Time Killers made such a indelible mark on my pre-teen brain, I felt it warranted a Brief Facts as well:
Time Killers was released in late ’92, meaning I didn’t encounter it at TK’s until the summer of ’93 – a time when fighting games ruled the roost, and arcades were populated with angry, clove-smoking, Nirvana-loving teenagers. It was a wonderful place to be a chubby 11-year-old.
Co-op games like Crime Fighters hadn’t vanished, but their numbers were dwindling. If you wanted to make the most out of your time in an arcade, you HAD to learn how to play fighting games. Street Fighter II had changed arcades forever, for good or for ill.
I positively LOVED fighting games. When the home port of SFII dropped in June of 1992, I played it into the ground. Damn near mastered it. However, those skills never quite made a clean transition to the arcade. Not because I was outclassed by the competition, mind you, but because I was SCARED.
It feels odd to have to explain this, but the arcades of the ’90s were not the family fun centers you see today. In fact, to my 11-year-old brain, they kind of resembled the future from Terminator: constant loud noises, dim lights, frowning faces leaning against every possible surface, and smoke everywhere. They were probably nowhere NEAR that bad, but damn if they didn’t FEEL just a little bit dangerous. I fully acknowledge that I was a little chickenshit, but hey, this is my story, so BACK OFF PAL.
Anyway, rolling up to a fighting game in ’92 meant (1) you were going to pay $.50 for a credit, and (2) you were going to get challenged by an angst-ridden teenager in a matter of moments.

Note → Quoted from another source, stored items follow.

Relaxed structures from a DFT study of C on Cd's site in CdS (P63mc)

They can include metastable forms and reference structures, such as a clean host or a free molecule. Learned potentials proposed many of the starting structures, and made any amorphous part.

A periodic cell (CCd47S48, charge +1, atomic moments summing to 0.5 μB), relaxed in r2SCAN+rVV10:
96
Lattice="0 0 13.4722 12.4308 7.1769 0 0 14.3539 0" pbc="T T T"
Cd 2.08 5.816 0.049
Cd 6.265 6 0.026
Cd 6.153 13.175 0.029
Cd 12.424 16.675 0.026
Cd 4.03 2.479 0.056
Cd 8.404 9.649 0.052
Cd 10.331 12.994 0.055
Cd 1.929 13.189 0.054
Cd 10.495 20.387 0.054
S 0 2.39 2.404
S 4.143 9.562 2.516
S 8.287 16.74 2.524
S 4.106 2.37 2.559
S 2.037 5.947 2.555
S 6.208 5.968 2.557
S 10.366 6.023 2.558
S 8.329 9.546 2.557
S 6.225 13.145 2.559
S 10.397 13.123 2.558
S 2.068 13.198 2.556
S 12.43 16.753 2.557
Cd 1.961 1.258 3.391
Cd 0.004 4.651 3.4
Cd 4.132 4.773 3.389
Cd 2.075 8.357 3.366
Cd 6.22 8.376 3.365
Cd 10.471 8.436 3.398
Cd 8.3 11.948 3.389
Cd 0.001 11.972 3.389
Cd 4.133 11.954 3.368
Cd 10.356 15.534 3.368
Cd 6.211 15.55 3.373
Cd 8.301 19.135 3.37
S 4.156 4.784 5.933
S 10.329 8.348 5.927
S 2.083 8.356 5.911
S 6.212 8.38 5.911
S 0.002 11.941 5.933
S 4.129 11.942 5.915
S 8.274 11.961 5.933
S 12.429 11.985 5.929
S 2.104 15.526 5.921
S 10.344 15.535 5.914
S 6.216 15.556 5.918
S 8.3 19.119 5.915
Cd 0.003 2.38 6.602
Cd 6.242 5.989 6.74
Cd -0.001 9.532 6.737
Cd 6.187 13.163 6.741
Cd 2.082 5.972 6.763
Cd 4.141 9.559 6.773
Cd 8.278 9.57 6.764
Cd 2.069 13.143 6.767
Cd 10.347 13.151 6.766
Cd 4.15 16.748 6.767
Cd 8.287 16.736 6.777
Cd 10.363 20.316 6.763
S 0.006 2.382 9.141
S 2.057 5.966 9.315
S 6.234 5.982 9.286
S 10.355 5.987 9.314
S -0.001 9.544 9.286
S 4.144 9.56 9.326
S 8.3 9.55 9.315
S 10.374 13.146 9.317
S 2.078 13.171 9.317
S 6.199 13.158 9.288
S 4.136 16.727 9.317
S 8.288 16.738 9.329
Cd 10.416 8.395 10.041
Cd 12.429 11.89 10.042
Cd 2.023 1.224 10.061
Cd 4.159 4.785 10.065
Cd 2.066 8.361 10.136
Cd 6.22 8.364 10.143
Cd 0.003 11.942 10.062
Cd 4.143 11.956 10.143
Cd 8.275 11.96 10.067
Cd 6.214 15.539 10.148
Cd 10.364 15.542 10.147
Cd 8.289 19.134 10.148
S 4.187 4.804 12.611
S 10.894 8.675 12.636
S 12.424 11.334 12.639
S 8.231 11.978 12.612
S 12.423 19.072 12.608
S 1.531 1.498 12.65
S 8.384 4.843 12.689
S 2.049 8.238 12.68
S 6.324 8.413 12.686
S 4.04 12.014 12.686
S 10.366 15.415 12.688
S 6.102 15.589 12.69
C 12.428 9.562 12.762
Cd 4.134 9.547 13.446
Cd 8.285 16.734 13.457

A periodic cell (CCd23S24, charge +2), relaxed in HSE06:
48
Lattice="8.2872 0 -6.7361 -4.1436 7.1769 -6.7361 4.1436 7.1769 6.7361" pbc="T T T"
Cd 1.577 8.046 -10.004
S 6.153 8.359 -7.721
S 4.038 4.707 -7.574
S 2 8.293 -7.574
Cd 8.203 9.549 -6.764
Cd 4.101 9.569 -6.808
Cd 1.988 5.886 -6.68
Cd 5.876 6.094 -6.706
S 8.704 2.574 -4.916
S 6.208 6.001 -4.258
S 4.114 9.539 -4.278
S 6.185 13.063 -4.292
S 4.052 2.416 -4.176
S 2.058 5.925 -4.15
S 8.236 9.548 -4.24
S 0.079 9.632 -4.209
S -2.024 5.889 -4.048
Cd 8.318 4.867 -3.538
Cd -1.922 8.33 -3.519
Cd 0.091 4.607 -3.366
Cd 4.184 4.802 -3.358
Cd 2.091 8.333 -3.393
Cd 6.184 8.397 -3.364
Cd 4.113 11.891 -3.389
Cd 8.228 11.907 -3.362
Cd 10.216 8.372 -3.201
S 8.225 4.729 -1.002
S 1.971 8.323 -0.874
S 4.202 4.814 -0.844
S 6.143 8.388 -0.844
S -0.068 11.96 -0.822
S 4.033 11.987 -0.841
S 10.399 8.419 -0.748
S 1.767 1.585 -0.626
S 0.284 4.248 -0.611
Cd 10.24 6.035 -0.138
Cd 4.044 9.554 -0.064
Cd 4.242 2.494 0.038
Cd 6.269 6.016 0.006
Cd 8.29 9.455 -0.026
Cd 2.238 6.039 0.079
C 0.823 2.806 0.173
Cd 1.958 12.937 0.199
S 3.98 9.504 2.476
S 2.137 6.019 2.559
S 6.258 6.064 2.565
Cd 6.064 8.478 3.282
Cd 4.212 4.842 3.394

A periodic cell (CCd23S24, charge +1, net moment 1 μB), relaxed in HSE06:
48
Lattice="8.2872 0 -6.7361 -4.1436 7.1769 -6.7361 4.1436 7.1769 6.7361" pbc="T T T"
Cd 1.697 8.132 -10.108
S 6.183 8.3 -7.698
S 4.056 4.723 -7.571
S 2.025 8.312 -7.626
Cd 4.134 9.533 -6.794
Cd 8.221 9.55 -6.784
Cd 1.996 5.919 -6.693
Cd 6.047 5.953 -6.733
Cd -2.214 5.956 -6.575
S 8.501 2.459 -4.883
S 6.253 5.975 -4.251
S 4.118 9.543 -4.258
S 8.241 9.566 -4.25
S 6.192 13.065 -4.293
S 4.021 2.411 -4.17
S 0.071 9.628 -4.222
S -2.018 5.948 -4.064
S 2.043 5.92 -4.148
Cd 8.357 4.729 -3.557
Cd -2.022 8.43 -3.527
Cd 4.195 4.812 -3.373
Cd 2.076 8.333 -3.385
Cd 6.201 8.378 -3.381
Cd 4.119 11.911 -3.367
Cd 8.265 11.934 -3.371
Cd 1.898 1.301 -3.311
Cd 0.053 4.62 -3.283
Cd 10.216 8.349 -3.227
S 8.236 4.701 -0.994
S 4.217 4.82 -0.851
S 1.997 8.316 -0.861
S 6.131 8.396 -0.854
S 10.373 8.407 -0.764
S -0.043 11.968 -0.832
S 4.009 12.029 -0.82
S 1.79 1.584 -0.585
S 0.253 4.279 -0.578
Cd 10.249 6.019 -0.15
Cd 4.204 2.469 -0.002
Cd 2.172 5.97 0.037
Cd 6.278 6.018 0.002
Cd 8.274 9.465 -0.023
Cd 4.044 9.585 -0.039
C 0.743 2.776 0.206
S 2.132 5.998 2.546
S 3.993 9.519 2.5
S 6.269 6.089 2.568
Cd 4.222 4.841 3.37

A periodic cell (CCd23S24), relaxed in HSE06:
48
Lattice="8.2872 0 -6.7361 -4.1436 7.1769 -6.7361 4.1436 7.1769 6.7361" pbc="T T T"
S 6.238 8.369 -7.823
S 2.182 8.363 -7.699
S 4.089 4.803 -7.623
S 6.462 1.697 -7.234
Cd 6.191 5.996 -6.87
Cd 0.042 9.458 -6.876
Cd -1.963 5.934 -6.753
Cd 2.03 5.986 -6.756
Cd 4.241 9.586 -6.809
Cd 4.044 2.478 -6.675
C 7.539 2.834 -6.437
S 8.109 2.513 -4.806
S 6.167 6.007 -4.305
S 4.168 9.525 -4.264
S 0.076 9.567 -4.302
S 6.237 13.167 -4.288
S 4.092 2.402 -4.163
S -2.004 5.878 -4.17
S 1.993 5.924 -4.186
S 8.379 9.505 -4.188
Cd -2.08 8.383 -3.751
Cd 6.214 1.225 -3.509
Cd 8.21 4.796 -3.474
Cd 4.128 4.815 -3.393
Cd 2.083 8.328 -3.377
Cd 6.255 8.37 -3.398
Cd 0.057 11.914 -3.369
Cd 4.188 11.921 -3.412
Cd 8.278 11.933 -3.429
Cd 0.007 4.578 -3.3
Cd 2.136 1.088 -3.191
S 4.175 4.74 -0.853
S 8.411 4.841 -0.926
S 6.261 8.312 -0.865
S 4.191 11.824 -0.872
S 2.038 8.156 -0.829
S 0.08 11.897 -0.83
S 2.07 1.131 -0.724
S -0.174 4.272 -0.554
Cd 10.533 6.108 -0.093
Cd 6.274 5.91 -0.024
Cd 4.119 9.418 -0.032
Cd 0.004 9.478 -0.03
Cd 2.088 5.76 0.124
S 6.261 5.939 2.512
S 4.24 9.439 2.51
S 2.088 5.984 2.647
Cd 2.204 8.411 3.532

A periodic cell (CCd23S24, charge +2), relaxed in DD-RSH-CAM:
48
Lattice="8.2872 0 -6.7361 -4.1436 7.1769 -6.7361 4.1436 7.1769 6.7361" pbc="T T T"
Cd 1.591 8.053 -10.013
S 6.152 8.355 -7.724
S 4.039 4.708 -7.573
S 2.001 8.293 -7.576
Cd 8.2 9.549 -6.765
Cd 4.102 9.569 -6.809
Cd 1.988 5.886 -6.68
Cd 5.892 6.083 -6.714
S 8.692 2.567 -4.919
S 6.209 6.002 -4.262
S 4.115 9.536 -4.278
S 6.185 13.062 -4.294
S 4.05 2.416 -4.174
S 8.238 9.547 -4.24
S 0.079 9.632 -4.208
S 2.055 5.923 -4.148
S -2.023 5.889 -4.045
Cd 8.318 4.865 -3.542
Cd -1.924 8.331 -3.522
Cd 0.088 4.605 -3.363
Cd 4.186 4.803 -3.358
Cd 2.09 8.332 -3.393
Cd 6.186 8.396 -3.363
Cd 4.115 11.889 -3.389
Cd 8.229 11.907 -3.362
Cd 10.219 8.374 -3.197
S 8.227 4.73 -1.005
S 1.968 8.321 -0.873
S 4.203 4.814 -0.843
S 6.146 8.39 -0.841
S -0.067 11.961 -0.82
S 4.027 11.993 -0.841
S 10.415 8.428 -0.74
S 1.756 1.584 -0.624
S 0.276 4.24 -0.607
Cd 10.243 6.039 -0.14
Cd 4.042 9.556 -0.067
Cd 4.237 2.492 0.036
Cd 6.271 6.016 0.007
Cd 8.296 9.457 -0.024
Cd 2.234 6.034 0.08
C 0.812 2.8 0.174
Cd 1.955 12.951 0.199
S 3.976 9.505 2.473
S 2.137 6.021 2.563
S 6.261 6.066 2.568
Cd 6.059 8.48 3.285
Cd 4.213 4.843 3.395

A periodic cell (CCd23S24, charge +1, net moment 1 μB), relaxed in DD-RSH-CAM:
48
Lattice="8.2872 0 -6.7361 -4.1436 7.1769 -6.7361 4.1436 7.1769 6.7361" pbc="T T T"
Cd 1.714 8.142 -10.119
S 6.182 8.294 -7.7
S 4.057 4.724 -7.57
S 2.024 8.313 -7.631
Cd 4.134 9.531 -6.795
Cd 8.219 9.549 -6.785
Cd 1.995 5.92 -6.693
Cd 6.059 5.943 -6.739
Cd -2.217 5.966 -6.573
S 8.492 2.455 -4.883
S 6.254 5.976 -4.255
S 4.118 9.541 -4.258
S 8.242 9.566 -4.25
S 6.192 13.065 -4.295
S 4.019 2.41 -4.167
S 0.071 9.628 -4.221
S -2.016 5.948 -4.061
S 2.041 5.918 -4.147
Cd 8.356 4.729 -3.561
Cd -2.024 8.431 -3.529
Cd 4.196 4.812 -3.374
Cd 2.075 8.331 -3.385
Cd 6.202 8.377 -3.381
Cd 4.12 11.909 -3.366
Cd 8.266 11.935 -3.371
Cd 1.895 1.303 -3.308
Cd 0.05 4.618 -3.278
Cd 10.219 8.351 -3.225
S 8.238 4.7 -0.997
S 4.218 4.82 -0.85
S 1.995 8.313 -0.86
S 6.133 8.398 -0.852
S 10.384 8.414 -0.759
S -0.041 11.968 -0.831
S 4.004 12.035 -0.818
S 1.781 1.583 -0.582
S 0.247 4.273 -0.575
Cd 10.252 6.021 -0.151
Cd 4.199 2.467 -0.004
Cd 2.169 5.965 0.038
Cd 6.279 6.018 0.002
Cd 8.278 9.468 -0.02
Cd 4.043 9.587 -0.042
C 0.737 2.772 0.209
S 2.132 5.999 2.548
S 3.99 9.52 2.497
S 6.273 6.092 2.57
Cd 4.224 4.842 3.37

A periodic cell (CCd23S24), relaxed in DD-RSH-CAM:
48
Lattice="8.2872 0 -6.7361 -4.1436 7.1769 -6.7361 4.1436 7.1769 6.7361" pbc="T T T"
S 6.237 8.367 -7.831
S 2.183 8.365 -7.702
S 4.088 4.805 -7.624
S 6.468 1.698 -7.233
Cd 6.191 5.993 -6.871
Cd 0.04 9.46 -6.878
Cd -1.965 5.936 -6.751
Cd 2.03 5.988 -6.755
Cd 4.243 9.587 -6.81
Cd 4.048 2.48 -6.672
C 7.534 2.838 -6.434
S 8.113 2.512 -4.811
S 6.167 6.009 -4.307
S 4.168 9.524 -4.263
S 0.076 9.567 -4.303
S 6.237 13.167 -4.292
S 4.09 2.401 -4.158
S -1.999 5.877 -4.166
S 1.99 5.923 -4.186
S 8.382 9.504 -4.188
Cd -2.082 8.384 -3.758
Cd 6.216 1.226 -3.514
Cd 8.21 4.794 -3.478
Cd 4.127 4.815 -3.393
Cd 2.082 8.328 -3.376
Cd 6.257 8.371 -3.398
Cd 0.056 11.915 -3.368
Cd 4.188 11.921 -3.412
Cd 8.279 11.933 -3.431
Cd 0.009 4.575 -3.294
Cd 2.131 1.09 -3.186
S 4.176 4.741 -0.853
S 8.416 4.842 -0.928
S 6.265 8.312 -0.864
S 4.19 11.824 -0.871
S 2.036 8.15 -0.827
S 0.08 11.895 -0.828
S 2.057 1.137 -0.714
S -0.171 4.267 -0.553
Cd 10.536 6.115 -0.097
Cd 6.276 5.909 -0.024
Cd 4.119 9.415 -0.034
Cd 0.003 9.476 -0.031
Cd 2.083 5.753 0.123
S 6.261 5.941 2.513
S 4.239 9.438 2.507
S 2.087 5.986 2.648
Cd 2.207 8.411 3.536

A periodic cell (CCd23S24, charge +1, atomic moments summing to 0.5 μB), relaxed in r2SCAN+rVV10:
48
Lattice="8.2872 0 -6.7361 -4.1436 7.1769 -6.7361 4.1436 7.1769 6.7361" pbc="T T T"
S 2.146 8.378 -7.676
S 6.245 8.379 -7.686
S 4.081 4.817 -7.587
S 6.539 1.647 -7.28
Cd -1.998 6.004 -6.756
Cd 6.141 6.009 -6.786
Cd 4.182 9.59 -6.764
Cd 6.329 13.152 -6.773
Cd 4.077 2.473 -6.691
Cd 2.003 5.993 -6.724
C 7.603 2.818 -6.485
S 8.177 2.507 -4.843
S 6.175 6.001 -4.262
S 0.108 9.623 -4.316
S 6.215 13.208 -4.258
S 4.137 2.425 -4.182
S -2.033 5.89 -4.17
S 1.971 5.976 -4.161
S 4.201 9.561 -4.231
S 8.383 9.567 -4.153
Cd 6.253 1.264 -3.495
Cd 8.233 4.784 -3.481
Cd -1.787 8.268 -3.481
Cd 4.087 4.832 -3.398
Cd 2.125 8.385 -3.368
Cd 6.281 8.378 -3.396
Cd 0.073 11.963 -3.363
Cd 4.176 11.954 -3.368
Cd 8.238 11.983 -3.382
Cd -0.008 4.593 -3.338
Cd 2.187 1.091 -3.217
S 4.136 4.759 -0.859
S 8.368 4.813 -0.932
S 6.282 8.325 -0.866
S 1.983 1.191 -0.753
S 2.02 8.2 -0.826
S 0.069 11.917 -0.827
S 4.156 11.86 -0.844
S -0.166 4.303 -0.577
Cd 4.127 2.29 -0.165
Cd 4.132 9.44 -0.062
Cd 6.243 5.917 -0.044
Cd 0.042 9.531 0.031
Cd 2.118 5.836 0.172
S 6.272 5.959 2.488
S 4.293 9.466 2.481
S 2.092 6.035 2.693
Cd 2.225 8.486 3.458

The fear of losing my hard-earned allowance to some hormonally imbalanced high schooler in a Megadeth t-shirt caused me to fold under pressure. How could I beat a kid who was a foot taller than me at ANYTHING? Even if I could win, would it get me beat up? Intimidation was in the air.
But Time Killers helped fix all that. No, not because its excessive gore exposed me to the horrors of the world and gave me the steely resolve of a grizzled veteran – but I’m sure that didn’t hurt. Time Killers helped me conquer my arcade fears because I just happened to be the first person at TK’s to figure out its (admittedly simple) control scheme.
As noted in the video, killing somebody in Time Killers is INCREDIBLY easy. All you do is slam all 5 attack buttons. If your opponent isn’t blocking, their head will fly off and you’ll win the match in seconds.
Through dumb luck, I somehow figured this little trick out about 3 days before everyone else at TK’s did, including many angry and family members. Sorry, cousin Rob! For a few glorious days in the summer of ’93, I was the absolute KING of Time Killers. My competition jitters evaporated as I racked up the cheap wins.
To my surprise, however, the rest of the world took this extremely well. A few folks complained, but most just calmly walked away. Some even shook my hand. Nobody threatened to beat me up (which is remarkable, because credits weren’t cheap, and any threat would have caused my pansy ass to yield control of the machine immediately). It was then I came to realize that maybe I had been taking this whole thing just a little bit too seriously. Video games were just video games, and arcade-goers were just normal people. Foul-mouthed teenage people, but people nonetheless. Some of them were actually pretty cool. As long as you didn’t run your mouth, you had just about nothing to fear.
For that reason, I’ll always remember Time Killers as the game that got me over the hump. It’s how I learned how to perform under arcade pressure, and on a broader level, it taught me a little something about how to relax in uncomfortable social situations.
So there you have it folks. Violent video games build character and teach life lessons. Suck it, organized athletics, and TAKE THAT JOE LIEBERMAN.
…come to think of it, though, had I been on the receiving end of those cheap decapitations, this game could have just as easily made me swear off arcade games forever. Makes ya’ think.
Also the makers of Time Killers went on to design Golden Tee Golf, which may well be the world’s most popular arcade game. Look it up.